* [Exercise goal] Can you pull out each line of the data below that includes the word "theoretical"?

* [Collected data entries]
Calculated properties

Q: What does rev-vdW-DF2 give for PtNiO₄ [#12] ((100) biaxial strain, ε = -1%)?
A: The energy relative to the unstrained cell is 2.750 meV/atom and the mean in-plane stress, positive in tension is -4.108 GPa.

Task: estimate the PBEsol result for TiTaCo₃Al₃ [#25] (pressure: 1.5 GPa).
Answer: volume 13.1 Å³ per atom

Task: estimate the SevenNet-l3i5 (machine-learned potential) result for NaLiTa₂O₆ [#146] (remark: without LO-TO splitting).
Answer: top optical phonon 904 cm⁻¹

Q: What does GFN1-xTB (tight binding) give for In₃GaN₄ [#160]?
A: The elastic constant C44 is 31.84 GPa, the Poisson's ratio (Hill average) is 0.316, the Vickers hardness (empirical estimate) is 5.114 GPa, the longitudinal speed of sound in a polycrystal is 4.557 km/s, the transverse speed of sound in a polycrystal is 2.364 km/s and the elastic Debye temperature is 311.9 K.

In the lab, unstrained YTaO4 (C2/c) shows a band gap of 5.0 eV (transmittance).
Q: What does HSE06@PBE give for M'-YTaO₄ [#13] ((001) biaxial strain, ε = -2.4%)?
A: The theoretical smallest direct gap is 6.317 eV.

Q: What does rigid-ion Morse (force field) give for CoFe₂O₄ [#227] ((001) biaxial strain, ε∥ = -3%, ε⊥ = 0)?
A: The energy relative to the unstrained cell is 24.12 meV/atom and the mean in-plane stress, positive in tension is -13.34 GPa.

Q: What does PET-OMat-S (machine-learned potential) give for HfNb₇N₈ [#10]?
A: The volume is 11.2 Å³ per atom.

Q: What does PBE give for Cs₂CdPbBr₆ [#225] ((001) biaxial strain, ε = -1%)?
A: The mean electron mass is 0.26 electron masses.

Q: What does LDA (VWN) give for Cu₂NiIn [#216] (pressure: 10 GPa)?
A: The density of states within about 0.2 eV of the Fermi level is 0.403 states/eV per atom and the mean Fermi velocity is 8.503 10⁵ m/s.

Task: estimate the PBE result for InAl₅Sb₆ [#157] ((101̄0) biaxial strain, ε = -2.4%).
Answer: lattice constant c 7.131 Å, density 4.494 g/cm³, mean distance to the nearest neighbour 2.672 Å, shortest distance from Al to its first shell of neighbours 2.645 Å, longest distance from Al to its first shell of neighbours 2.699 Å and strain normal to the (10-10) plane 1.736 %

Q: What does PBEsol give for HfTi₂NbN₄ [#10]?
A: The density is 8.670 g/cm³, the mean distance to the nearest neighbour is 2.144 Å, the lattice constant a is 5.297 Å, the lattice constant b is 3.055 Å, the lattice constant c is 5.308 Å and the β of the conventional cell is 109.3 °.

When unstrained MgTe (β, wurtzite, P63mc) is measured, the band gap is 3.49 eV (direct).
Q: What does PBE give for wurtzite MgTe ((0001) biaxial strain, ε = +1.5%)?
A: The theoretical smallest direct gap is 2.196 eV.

* [Exercise answer]
A: The theoretical smallest direct gap is 6.317 eV.
A: The theoretical smallest direct gap is 2.196 eV.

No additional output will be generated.